Segment Start: Excerpt to read
You can get it from her link which is http://bit.ly/tools-galore
In the list there is a tool called scrapebox which is great for this. In fact there are many uses for the software, it is also useful for sourcing potential link partners.
-
I would suggest using the Website Auditor from Advanced Web Ranking. It can parse 10.000 pages and it will tell you a lot more info than just if it's indexed by Google or not.
-
hmm...I thought there was a way to pull those SERPs urls into Google docs using a function of some sort?
-
I think you need not any tool for this, you can directly go to google.com and search: Site:www.YourWebsiteNem.com Site:www.YourWebsiteName.com/directory I think this will be the best option to check if your website is crwled by google or not.
-
I do something similar but use Advanced Web Ranking, use site:www.domain.com as your phrase, run it to retrieve 1000 results and generate a Top Site Report in Excel to get the indexed list.
Also remember that you can do it on sub-directories (or partial URL paths) as a way to get more than 1000 pages from the site. In general I run it once with site:www.domain.com, then identify the most frequent sub-directories, and add those as additional phrases to the project and run a second time, i.e.: site:www.domain.com site:www.domain.com/dir1 site:www.domain.com/dir2 etc.
Still not definitive, but think it does give indication of where value is.
-
David Kauzlaric has in my opinion the best answer. If google hasn't indexed it and you've investigated your Google webmaster account, then there isn't anything better out there as far as I'm concerned. It's by far the simplest, quickest and easiest way to identify a serp result.
re: David Kauzlaric
We built an internal tool to do it for us, but basically you can do this manually.
Go to google, type in "site:YOURURLHERE" without the quotes. You can check a certain page, a site, a subdomain, etc... of course if you have thousands of URLs this method is not ideal, but it can be done.
Cheers!
-
I concur, Xenu is an extremely valuable tool for me that I use daily. Also, once you get a list of all the URLs on your site, you can compare the two lists in excel (two lists being the Xenu page list for your site and the list of pages that have been indexed by Google).
-
Nice solution Kieran!
I use the same method, to compare URL list from Screaming Frog output with URL Found column from my Keyword Ranking tool - of course it doesn't catch all pages that might be indexed.
The intention is not really to get a complete list, more to "draught" out pages that need work.
-
I agree, this is not automated but so far, from what we know, looks like a nice and clean option. Thanks.
-
Saw this and tried the following which isn't automated but is one way of doing it.
- First install SEO Quake plugin
- Go to Google
- Turn off Google Instant (http://www.google.com/preferences)
- Go to Advanced search set the number of results you want displayed (estimate the number of pages on your site)
Segment End: Excerpt to read
- _Exercise description_
In the forum thread about checking which pages Google has indexed, how many pages can the Website Auditor from Advanced Web Ranking parse, according to the post that suggests it?
Segment Start: Data extract
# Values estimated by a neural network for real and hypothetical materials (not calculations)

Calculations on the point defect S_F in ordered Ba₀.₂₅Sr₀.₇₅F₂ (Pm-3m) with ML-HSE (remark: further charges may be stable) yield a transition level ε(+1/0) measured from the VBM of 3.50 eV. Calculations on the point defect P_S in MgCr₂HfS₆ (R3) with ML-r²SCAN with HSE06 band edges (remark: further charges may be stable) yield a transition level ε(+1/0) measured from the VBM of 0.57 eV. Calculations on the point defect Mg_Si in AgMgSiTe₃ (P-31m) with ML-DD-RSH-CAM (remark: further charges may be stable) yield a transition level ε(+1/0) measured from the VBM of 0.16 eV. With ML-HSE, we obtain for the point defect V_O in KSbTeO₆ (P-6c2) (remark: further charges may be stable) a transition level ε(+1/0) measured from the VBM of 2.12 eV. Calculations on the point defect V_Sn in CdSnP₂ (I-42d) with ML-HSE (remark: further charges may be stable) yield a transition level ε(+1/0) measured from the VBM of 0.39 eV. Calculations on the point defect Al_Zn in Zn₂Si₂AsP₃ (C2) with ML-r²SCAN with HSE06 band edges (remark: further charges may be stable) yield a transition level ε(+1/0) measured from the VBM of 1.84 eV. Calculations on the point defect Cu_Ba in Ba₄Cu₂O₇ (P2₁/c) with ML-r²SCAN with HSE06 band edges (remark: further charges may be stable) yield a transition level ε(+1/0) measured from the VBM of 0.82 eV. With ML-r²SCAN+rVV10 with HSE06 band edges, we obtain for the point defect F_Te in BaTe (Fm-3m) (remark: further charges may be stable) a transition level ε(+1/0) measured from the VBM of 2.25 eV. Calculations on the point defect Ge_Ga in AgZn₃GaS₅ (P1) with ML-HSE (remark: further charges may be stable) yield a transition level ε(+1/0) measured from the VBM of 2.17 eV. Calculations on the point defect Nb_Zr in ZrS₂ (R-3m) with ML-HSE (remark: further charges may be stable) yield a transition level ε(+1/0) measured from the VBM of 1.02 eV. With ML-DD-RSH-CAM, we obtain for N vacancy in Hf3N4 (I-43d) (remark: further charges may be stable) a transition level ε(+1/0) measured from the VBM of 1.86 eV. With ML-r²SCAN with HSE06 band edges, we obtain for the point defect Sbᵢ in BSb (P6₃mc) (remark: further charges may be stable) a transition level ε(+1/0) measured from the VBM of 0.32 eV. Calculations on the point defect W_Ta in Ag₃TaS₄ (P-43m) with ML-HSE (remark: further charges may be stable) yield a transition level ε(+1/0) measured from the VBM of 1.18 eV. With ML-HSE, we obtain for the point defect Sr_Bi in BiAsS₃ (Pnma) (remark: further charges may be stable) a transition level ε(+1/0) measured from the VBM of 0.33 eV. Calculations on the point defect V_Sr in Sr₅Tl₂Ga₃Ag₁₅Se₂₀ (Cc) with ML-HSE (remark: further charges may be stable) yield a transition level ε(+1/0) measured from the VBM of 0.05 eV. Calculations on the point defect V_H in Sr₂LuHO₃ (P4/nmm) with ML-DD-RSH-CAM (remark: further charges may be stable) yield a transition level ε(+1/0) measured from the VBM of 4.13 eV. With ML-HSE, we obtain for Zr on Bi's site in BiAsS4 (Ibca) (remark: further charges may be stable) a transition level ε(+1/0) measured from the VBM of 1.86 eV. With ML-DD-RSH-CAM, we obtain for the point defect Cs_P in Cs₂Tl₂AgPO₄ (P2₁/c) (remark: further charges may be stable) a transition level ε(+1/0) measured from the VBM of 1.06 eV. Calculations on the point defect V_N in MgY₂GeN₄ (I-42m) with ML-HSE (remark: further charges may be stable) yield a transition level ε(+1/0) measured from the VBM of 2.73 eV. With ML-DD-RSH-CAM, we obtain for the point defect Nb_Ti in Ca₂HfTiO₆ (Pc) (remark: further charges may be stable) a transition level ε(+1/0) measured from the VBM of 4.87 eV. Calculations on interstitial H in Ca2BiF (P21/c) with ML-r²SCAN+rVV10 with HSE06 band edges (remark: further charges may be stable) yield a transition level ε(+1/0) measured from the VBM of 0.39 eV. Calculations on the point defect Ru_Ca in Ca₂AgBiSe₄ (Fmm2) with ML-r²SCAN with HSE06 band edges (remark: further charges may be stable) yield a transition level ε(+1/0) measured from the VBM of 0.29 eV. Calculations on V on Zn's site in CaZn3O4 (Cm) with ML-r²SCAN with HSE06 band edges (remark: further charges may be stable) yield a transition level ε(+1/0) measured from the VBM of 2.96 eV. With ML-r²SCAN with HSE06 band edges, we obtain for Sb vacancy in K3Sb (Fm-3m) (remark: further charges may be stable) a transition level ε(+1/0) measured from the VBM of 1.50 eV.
Segment End: Data extract
- _Reply to the task_
10.000 pages